Having been there when C compilers used to generate lousy code and we had legends like Mike Abrash teaching an whole industry how to write high performance Assembly, it always feels ironic that there is this myth about C and C++ being blazing fast since they were created.
That's not what I believe. C generates the code I expect, rather than the insanely bloated crap that comes out of C++. C++ obfuscates what is actually going on. Oh, and then there are all the problems with the C++ standard library. It's unusable in high performance embedded style code due to many aspects of the standard library being unconstrained - things like memory allocations and unspecified complexity. In some cases we were able to use boost, but in many cases we had to reimplement many algorithms where the implementation performed allocations at init time, and no allocs at runtime. But oh how does an event driven, multithreaded and hot running messaging system go fast...
This is on modern x86-64 utilizing many cores and processing millions of messages per second. Efficient, well thought out architectures work well on small systems as well as large.
I bet that at -O3 it definitely does not generate the code you expect, and the same C code when compiled with a C++ compiler will generate even better machine code.
You would be wrong. I've spent plenty of time looking at code produced by the compiler from both C and C++ while working through performance profiling. Yes -O3 code can result in non-trivial transformations, but it's still easy enough to understand when one has been doing so for decades.

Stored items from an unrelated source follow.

When SnSi$_{2}$Ge$_{3}$(11-20) surface in P3m1, No. 156 (8.0 Å film with H-terminated surfaces) is calculated with DFT-LDA, the conduction band minimum below the vacuum level is 3.55 eV.

We ran GGA-PBE on the (010) surface of M'-YTaO4 in P2/c (5.4 Å film) and found that its conduction band minimum below the vacuum level is 3.00 eV.

When an isolated sheet of lead tin oxide PbSnO$_{2}$ in P2$_{1}$/m, No. 11 (1-layer) is calculated with r2SCAN meta-GGA, the conduction band minimum below the vacuum level is 1.94 eV.

We ran GGA-PBE on the (11-20) surface of Ge3SSeTe in P3m1 (9.9 Å film) and found that its conduction band minimum below the vacuum level is 4.11 eV.

We ran r2SCAN meta-GGA on Rb$_{2}$ClI(110) surface in P4/mmm, No. 123 (11.7 Å thin film) and found that its conduction band minimum below the vacuum level is 1.17 eV.

When $\mathrm{P_{S}}$ in a sheet of MoSSe (8.33% P doping) is calculated with HSE06@PBE, the conduction band minimum below the vacuum level is 5.27 eV.

When Al$_{3}$PAs$_{2}$(010) surface in Imm2, No. 44 (12.0 Å thin film) is calculated with LAK, the conduction band minimum below the vacuum level is 4.10 eV.

When the (010) face of magnesium cadmium zinc sulfide MgCd$_{2}$ZnS$_{4}$ in Cm, No. 8 (4.0 Å thin film) is calculated with PBEsol+D3, the conduction band minimum below the vacuum level is 3.34 eV.

Experiment gives InN (P63mc) an electron affinity of 5.8 eV (approximate value). We ran PW91 on wurtzite indium nitride(11-20) surface (7.1 Å thin film) and found that its conduction band minimum below the vacuum level is 4.86 eV.

We ran GGA-PBE on $\mathrm{Hf_{Sn}}$ in a sheet of titanium tin sulfide TiSn$_{2}$S$_{6}$ (1 of 6 replaced) (remark: doubtful: the cells may differ in a second way, such as a distortion that only some of them made, so their differences needn't come from the stated change) and found that its conduction band minimum below the vacuum level is 5.79 eV.

We ran GGA-PBEsol on the (11-20) face of magnesium zinc oxide MgZnO$_{2}$ in R3m, No. 160 (8.1 Å thin film) and found that its conduction band minimum below the vacuum level is 3.71 eV.

When a sheet of Ge3Si3P4As2 is calculated with GGA-PBE (remark: doubtful), the conduction band minimum below the vacuum level is 3.87 eV.

When a (10-10) film of AlAs (about 14 Å thick, with P for the outermost As) is calculated with GGA-PBE, the conduction band minimum below the vacuum level is 3.76 eV.

We ran GGA-PBEsol on the (010) face of indium aluminum nitride InAlN$_{2}$ in Pna2$_{1}$, No. 33 (10.0 Å thin film) and found that its conduction band minimum below the vacuum level is 4.30 eV.

We ran GGA-PBE on the (100) face of lead tin selenide Pb$_{4}$SnSe$_{5}$ in I4/mmm, No. 139 (8.8 Å thin film) and found that its conduction band minimum below the vacuum level is 3.64 eV.

We ran optB88-vdW on the (11-20) surface of Pb2TeS in R-3m (10.9 Å film) and found that its conduction band minimum below the vacuum level is 4.28 eV.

First-principles data

[r2SCAN+rVV10 with HSE06 band edges] Rb2HgO2(001) (I4/mmm) on top of CuPN2(101) (I-42d): valence band offset of the film with respect to the substrate = -0.23 eV, conduction band offset of the film with respect to the substrate = -0.13 eV
[r2SCAN+rVV10 with HSE06 band edges] Cc Cu2SiS3(010) on I-42d SiO2(100): valence band offset of the film with respect to the substrate = 4.53 eV, conduction band offset of the film with respect to the substrate = -0.79 eV
[r2SCAN+rVV10 with dielectric-dependent hybrid r2SCAN band edges] AgGaTe2(110) (I-42d) on top of CuAlTe2(110) (I-42d) (remark: not checked against measurements): valence band offset of the film with respect to the substrate = 0.07 eV, conduction band offset of the film with respect to the substrate = -1.01 eV
[r2SCAN+rVV10 with HSE06 band edges] ScAl3N4(010) (Cm) [wurtzite (11-20)] on top of Ag2SO4(001) (Fddd): valence band offset of the film with respect to the substrate = 0.47 eV, conduction band offset of the film with respect to the substrate = 2.35 eV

First-principles data

compound, space group, case, theory, result, experiment
InGa₅As₆, #156, "uniaxial strain ∥ [0001]: -3%, transverse dimensions constant", r²SCAN, frequency of the lowest Γ-point optical mode (negative values denote imaginary frequencies) 34.00 cm^-1, -
TaMoN2, P-3m1, -, SevenNet-l3i5 (machine-learned potential), frequency of the lowest Γ-point optical mode (negative values denote imaginary frequencies) 39.51 cm^-1, -
HfMoN₂F₂, #115, -, SevenNet-l3i5 (machine-learned potential), frequency of the lowest Γ-point optical mode (negative values denote imaginary frequencies) -148.6 cm^-1, -
aluminium nitride, #194, -, DFT-LDA, frequency of the lowest Γ-point optical mode (negative values denote imaginary frequencies) -59.37 cm^-1, -
layered hexagonal scandium(III) nitride, -, -, r²SCAN, frequency of the lowest Γ-point optical mode (negative values denote imaginary frequencies) 263.2 cm^-1; ε_∞ (isotropic average) 6.968; static refractive index n(0) averaged over directions 2.640, "ScN (Fm-3m): electronic permittivity 8.3 (film, spectroscopic ellipsometry), refractive index 2.46"
Al₄TeSe₂S, #160, -, DFT-LDA, frequency of the lowest Γ-point optical mode (negative values denote imaginary frequencies) 22.09 cm^-1, -
Na₂TaNbO₆, #225, at 12 gigapascals, PET-MAD-S 1.6+D3(BJ) (machine-learned potential), frequency of the lowest Γ-point optical mode (negative values denote imaginary frequencies) -196.5 cm^-1, -
Mn7FeNi8, Fmmm, -, GGA-PBE, frequency of the lowest Γ-point optical mode (negative values denote imaginary frequencies) 49.98 cm^-1, -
First-principles data

Formula, Symmetry, Method, 3d orbital population per V atom (occupied states), Occupied V 3d band center relative to the Fermi level [eV], 3d orbital population per Mn atom (occupied states), Occupied Mn 3d band center relative to the Fermi level [eV], 3p orbital population per Al atom (occupied states), Occupied Al 3p band center relative to the Fermi level [eV]
VMn5Al4, "P4/mmm, No. 123", DFT (r2SCAN), 3.9, -2.10, 5.8, -2.90, 2.5, -3.90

First-principles data

O vacancy with 2 La substituting for 2 neighboring Hf near the a-HfO2/a-InGaZn4O7 interface, 0.2 Å into the a-HfO2 from interface 1 | HISS (remark: one site in one model; the defect moves or rebonds away from this site; a lower structure may be missing; a hybrid's energy for a metal is a doubtful reference; not checked against measurements) | passivation reaction energy (negative if exothermic) exchanging atoms with double hcp La and hcp Hf (Fermi level at mid-gap of amorphous InGaZn4O7) 5.29 eV
O vacancy with 2 La substituting for 2 neighboring Hf near the a-HfO2/a-In3GaZn2O8 interface, 0.1 Å into the a-HfO2 from interface 1 | HISS (remark: one site in one model; a lower structure may be missing; a hybrid's energy for a metal is a doubtful reference; not checked against measurements) | passivation reaction energy (negative if exothermic) exchanging atoms with double hcp La and hcp Hf (Fermi level at mid-gap of amorphous In3GaZn2O8) 5.92 eV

Simulation summary

(C₂H₆)(S₁₂) (space group R-3m), P substituting for S / the study of a defect (r2SCAN+rVV10, against HSE06's band edges) / defect formation energy at mid-gap under the most favorable growth conditions: 1.60 eV
O₂Si (space group C2/c), Cu interstitial / the study of a defect (r2SCAN, against HSE06's band edges) / defect formation energy at mid-gap under the most favorable growth conditions: 2.94 eV / Cu_i formation energy (EF at midgap, elemental Cu reference): 2.94 eV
Calculated properties

Formula & Symmetry & Case & Functional & Ionization potential [eV] \\
\hline
bismuth(III) phosphate (BiPO4) & #63 & (100)-oriented surface, 3.5 Å thin film & TM & 7.2 \\
Na3LuCl6(11-20) & #148 & 14.0 Å thin film & HSEsol & 8.0 \\
Ge4SSe3 & - & Te substituting for Se (site 1 of 2) in a sheet, 16.7% Te & PBEsol+SOC & 4.2 \\
SrZnO2 & P3121 & (10-10) surface, 11.4 Å film & r2SCAN+D3(BJ) & 4.5 \\
In5NP3As(010) & #8 & 8.1 Å thin film & GGA-PBEsol & 5.3 \\
HgTlCl & - & (100) surface slab, thickness t ≈ 9 Å (ordered-cell indices), Br substitution at the outermost Cl sites & SCAN+rVV10 & 5.5 \\
Ga3Al2N2Sb3 & Cm & (010) surface, 7.7 Å film & HSE & 5.2 \\
MgHg2SSe2(100) & #36 & 12.7 Å thin film & HSE12 & 6.6 \\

DFT results

HSE06 run on monoclinic YNiZn₃ (010) surface (space group P2₁/m), 8.0 Å film finished: density of electronic states g(E) within roughly 0.2 eV on either side of the Fermi level = 0.411 states/eV per atom
PET-OMat-S (machine-learned potential) run on tetragonal CeRh₂Sn₂ (space group P4/nmm) finished: volume = 22 Å³/atom
r²SCAN run on tetragonal Ag₄Sn (110) surface (space group I4/m), 13.8 Å film finished: workfunction = 4.0 eV
r²SCAN run on trilayer nickelate La₄Ni₃O₈, Cr(Ni) defect (site 1 of 2), 1 in 6 finished: density of electronic states g(E) within roughly 0.4 eV on either side of the Fermi level = 0.107 states/eV per atom, spin polarisation in the vicinity of the Fermi level = 0.89 %, net spin magnetisation per cell = 8.014 μ_B
PBEsol run on KBa2BiO (space group P4/mmm), neutral Bi vacancy, 40-atom cell, from the pure elements finished: defect formation enthalpy ΔH_f = 3.2 eV
PBEsol run on rhombohedral Pt₂Cu₃Al₂ (112̄0) surface (space group R3m), 6.9 Å film finished: density of electronic states g(E) within roughly 0.2 eV on either side of the Fermi level = 0.518 states/eV per atom
rVV10 run on orthorhombic W₂SeTe₃ (space group Pmc2₁), nanosheet, 2 layers finished: energy of cleavage = 0.5 J m⁻²
HSE06 run on hexagonal KInO₂ (space group P6₃/mmc) finished: computed energy gap = 3.7 eV
PBEsol run on tetragonal Mg₄TiPt₅ (110) surface (space group P4/mmm), 6.2 Å film finished: surface energy = 1.6 J m⁻²
optB88-vdW run on orthorhombic TaNbVW₉ (space group Imm2) (remark: doubtful: it includes the strain energy of another functional's geometry) finished: mixing energy relative to NbV₂W₉ and Ta₂NbW₉ in the Immm structure = 3.170 meV per atom
HSE06 run on tetragonal CdHg₂ZnS₄ (space group I4̄2m) finished: volume = 24 Å³/atom
N12 run on monoclinic Hf₂ZrTiTe₈ (space group C2/m), nanosheet, 1 layer finished: density of electronic states g(E) within roughly 0.2 eV on either side of the Fermi level = 0.340 states/eV per atom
Computed values

According to optB88-vdW, the (0 1 0) face of Ag2Cd in Immm (8.3-Å-thick slab) has a mean density of states in a window of roughly ±0.2 eV centred on EF of 0.366 states/eV per atom.
According to WC, scheelite-type potassium pertechnetate (remark: doubtful: it includes the strain energy of another functional's geometry) has a formation enthalpy of -1.73 eV per atom. When it is measured, the formation enthalpy is -1022 kJ/mol, or -1.766 eV/atom (assessed cycle from measured solution and combustion enthalpies).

First-principles data

Calculations on SnPt$_6$Sr$_2$ (C2/m, #12) with SOGGA11 yield a computed electronic band gap of 0.0 eV.
Calculations on CuPtWNb (Pmm2, #25) (at a pressure of 16 GPa) with HSE06 hybrid DFT yield a computed electronic band gap of 0.0 eV.
With HSE06 hybrid DFT, we obtain for InAu$_6$Sr$_2$ (Fm$\bar{3}$m, #225) (at a pressure of 2 GPa) a computed electronic band gap of 0.0 eV.
With DFT (PBEsol), we obtain for Cr$_2$La$_3$N$_6$ (I4/mmm, #139) (FM spin arrangement) a computed electronic band gap of 0.0 eV.
With vdW-DF3-opt1, we obtain for Mo$_2$Ba$_2$NO$_5$ (P4/mmm, #123) a computed electronic band gap of 0.0 eV.
With HSE06 hybrid DFT, we obtain for Cd$_3$Se$_2$Te (P$\bar{3}$m1, #164) a computed electronic band gap of 0.0 eV.
Calculations on C$_{14}$H$_8$Se$_2$ (P2$_1$/c, #14) with evGW@r2SCAN yield a computed electronic band gap of 4.6 eV.
With HSE06+D3, we obtain for C$_4$H$_7$N$_3$Te$_2$ (P2$_1$/c, #14) (remark: doubtful: the cells may differ in a second way, such as a distortion that only some of them made, so their differences needn't come from the stated change) a computed electronic band gap of 1.4 eV.
Calculations on D019 Fe3Ge (P63/mmc) (spins up-up-down-down) with r2SCAN meta-GGA yield a computed electronic band gap of 0.0 eV.
Calculations on SrCu2GeSe4 (I-42m) (on the lattice of SrCu2GeS4) with HSE06 hybrid DFT yield a computed electronic band gap of 1.0 eV.
Calculations on NbRb$_3$CO$_8$ (Cm, #8) with DFT (PBEsol) yield a computed electronic band gap of 3.6 eV.
Calculations on LaPS (Pnma) (-1.5% uniaxial strain along [100]) with r2SCANh yield a computed electronic band gap of 0.9 eV.
Calculations on LiCsTeBr$_4$Cl$_2$ (C2, #5) (at a pressure of 8 GPa) with GW (G₀W₀@r2SCAN) yield a computed electronic band gap of 3.4 eV.
Calculations on C$_5$H$_6$N$_2$O$_5$ (P$\bar{1}$, #2) (at a pressure of 4 GPa) with r2SCAN0 yield a computed electronic band gap of 4.4 eV.
With PBEsol+DMFT, we obtain for AgCo4Ni3 (C2/m) a computed electronic band gap of 0.0 eV.
With WC, we obtain for SnPdSc (P$\bar{6}$2m, #189) (+1% [0001] uniaxial strain) a computed electronic band gap of 0.0 eV.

compound & system & functional & remark & relaxation energy (charge +1, from the geometry of charge 0) [eV] & relaxation energy (charge 0, from the geometry of charge +1) [eV] \\
\hline
alpha-quartz silicon dioxide & interstitial H atom next to an O self-interstitial, spin-polarized, total moment 0 μB at charge state +1 and 1 μB at charge state 0, not the lowest-energy structure but a metastable one at charge state 0 & HSE06 hybrid DFT & a lower electronic state was found; such values missed their lab check & 3.26 & 5.15 \\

formula; system; theory; remark; initial-state O 1s core-level binding energy shift relative to the O average in the defect-free film [eV]; O 1s binding energy shift in the initial-state approximation, relative to the same atom without the defect [eV]
InGaZnO4 (amorphous, low density, 5.53 g/cm³); "O atom (bonded to 1 In and 2 Ga; 3.01 Å from the defect) at an O vacancy (charge +2; the missing O was bonded to 1 In, 1 Ga and 1 Zn; nearest metals Ga at 2.0 Å, Zn at 2.1 Å, In at 2.3 Å, Ga at 2.6 Å and Ga at 3.3 Å)"; r2SCAN; "not checked against measurements; a learned potential made the glass; includes a lasting rearrangement of the glass; without the cell's charged background, about 0.2 eV higher per unit of positive charge; with the core hole its sign may differ"; 1.04; 0.18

DFT-HSE06 run on near-interface Si dangling bond (back bonds: 2 Si, 1 O) in SiO2 on Si(001), 1.2 Å into the Si from interface 1, total charge 0, reaction: Si• + H2O → Si-OH + H (remark: one path at one site in one model; the released atom ends up bonded, not free; an end point may not be fully relaxed; more than one step, with one saddle converged; not checked against measurements) finished: backward barrier = 1.24 eV
rev-vdW-DF2//r²SCAN+rVV10 run on bare HfO2(-111) slab of the monoclinic polymorph, reaction MoF6 → MoF5* + F* (dissociative adsorption), cell cross-section 1.31 nm² parallel to the surface (remark: r2SCAN+rVV10 missed its lab check on barriers; a further reaction gives a lower product; a higher saddle may lie on the way; a lower path may exist; the saddle covers only a later part of the step) finished: reverse activation barrier Ea(rev) = 0.00 eV
DFT-HSE06 run on O vacancy near the interface of orthorhombic Hf0.5Zr0.5O2(100) on amorphous SiO2, 5.0 Å into the amorphous SiO2 from interface 1, total charge +1, reaction: Si-H-Si → Si-Si + H on a nearby anion (remark: one path at one site in one model; the end differs between HSE06 and r2SCAN; not checked against measurements) finished: backward barrier = 0.56 eV, EFS − EIS = 0.93 eV
DFT-r2SCAN run on O vacancy near the amorphous SiO2/amorphous InGaZnO4 interface (model 2), 1.2 Å into the amorphous InGaZnO4 from interface 1, total charge +2, reaction: H in the O vacancy + H on a nearby anion → the vacancy + H2 (remark: one path at one site in one model; not checked against measurements) finished: backward barrier = 0.17 eV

Calculated properties

Within DFT-HSE06, orthorhombic ordered In0.6Al0.4Sb0.4As0.6 [Imm2] ((010) in-plane biaxial strain of +1%) is found to have a calculated smallest direct gap of 0.640 eV. trigonal ordered Ga0.625Al0.375Se0.875S0.125 [P3m1] (at 0.5 GPa) was studied in rev-vdW-DF2, where its mean electron effective mass equals 0.19 electron masses. SrSnN2O8 [C2/m] was studied in DFT-HSE06, where its formation energy equals -0.84 eV per atom. cubic intermetallic Fe6PtNi [Fm-3m] ((110) in-plane biaxial strain of +1.5%) was studied in PBEsol+DMFT, where its largest lasting moment of a d shell in the paramagnet equals 1.830 μB, its largest instantaneous moment of a d shell equals 2.407 μB and its mass enhancement of the quasiparticles equals 4.166. tetragonal cesium mercury phosphide CsHg2P [I41/amd] was studied in SOGGA11, where its density of states within about 0.2 eV of the Fermi level equals 0.383 states/eV per atom. Within DFT (LDA), cubic titanium(IV) sulfide [Fd-3m] ((110) in-plane biaxial strain of +2%) is found to have an energy relative to the unstrained cell of 5.466 meV/atom and a mean in-plane stress, positive in tension of 2.373 GPa. Within DFT-HSE06, pyrite-type platinum pernitride ((001) in-plane biaxial strain of +0.8%) is found to have a calculated smallest direct gap of 2.701 eV, an energy relative to the unstrained cell of 3.310 meV/atom and a mean in-plane stress, positive in tension of 7.128 GPa. Within DFT-PBEsol, MgHg5Se2Te4 [P3m1] is found to have a bulk modulus of 43 GPa. Within MACE-MPA-0 (machine-learned potential), trigonal intermetallic Ni2CoCuIn2 [P3m1] is found to have a bulk modulus of 133 GPa. Within DFT-HSE06, rhombohedral manganese titanium chloride MnTiCl6 [R-3] (shear strain of +3.38% between the [11-20] and [0001] directions) is found to have a largest spin moment on one atom of 4.573 μB, an energy relative to the unstrained cell of 1.903 meV/atom and a shear stress of 0.758 GPa. cubic lanthanum silver silicide La2AgSi [Fm-3m] was studied in DFT-HSE06 (remark: without LO-TO splitting), where its highest zone-center phonon frequency equals 182 cm⁻¹. Within PBEsol+SOC, tetragonal titanium indium germanide Ti2InGe [P4/mmm] is found to have a calculated band gap of 0.00 eV. Within DFT-PBEsol, trigonal Cd3STe2 [P3m1] is found to have an elastic constant C44 of 11.66 GPa, a Poisson's ratio (Hill average) of 0.363, a longitudinal speed of sound in a polycrystal of 3.382 km/s, a transverse speed of sound in a polycrystal of 1.568 km/s and an elastic Debye temperature of 167.6 K. Within DFT-r2SCAN, tetragonal intermetallic HfPd8 [I4/mmm] (ε_[001] = +2%, uniaxial) is found to have a mean transverse strain of -0.800 %. hexagonal titanium tungsten indium carbide TiWInC [P63mc] was studied in DFT-HSE06, where its elastic constant C33 equals 309.6 GPa, its elastic constant C44 equals 117.0 GPa, its Poisson's ratio (Hill average) equals 0.229, its longitudinal speed of sound in a polycrystal equals 5.692 km/s, its transverse speed of sound in a polycrystal equals 3.376 km/s and its elastic Debye temperature equals 457.1 K. Within r²SCAN+rVV10, tetragonal yttrium copper antimonide Y2Cu4Sb5 [I4/mmm] is found to have a volume of 21.3 Å³ per atom.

In my experience, it isn't the compiler that is the bottleneck to performance. Code can always be tweaked to get the compiler to produce output that does what is intended. My complaints about C++ are more due to the complete unsuitability of the standard library to embedded type applications caused us to spend plenty of time reimplementing algorithms that were already provided as part of normal C++ infrastructure. Having the right infrastructure to build a high performance application is far more than having an optimizing compiler. Libraries matter, kernel APIs matter, taking advantage of the right hardware configurations matters. The compiler is actually a fairly small part of the overall performance picture - doing things like pinning threads and avoiding cache line bounces between threads/CPUs buys orders of magnitude more performance than changing the compiler.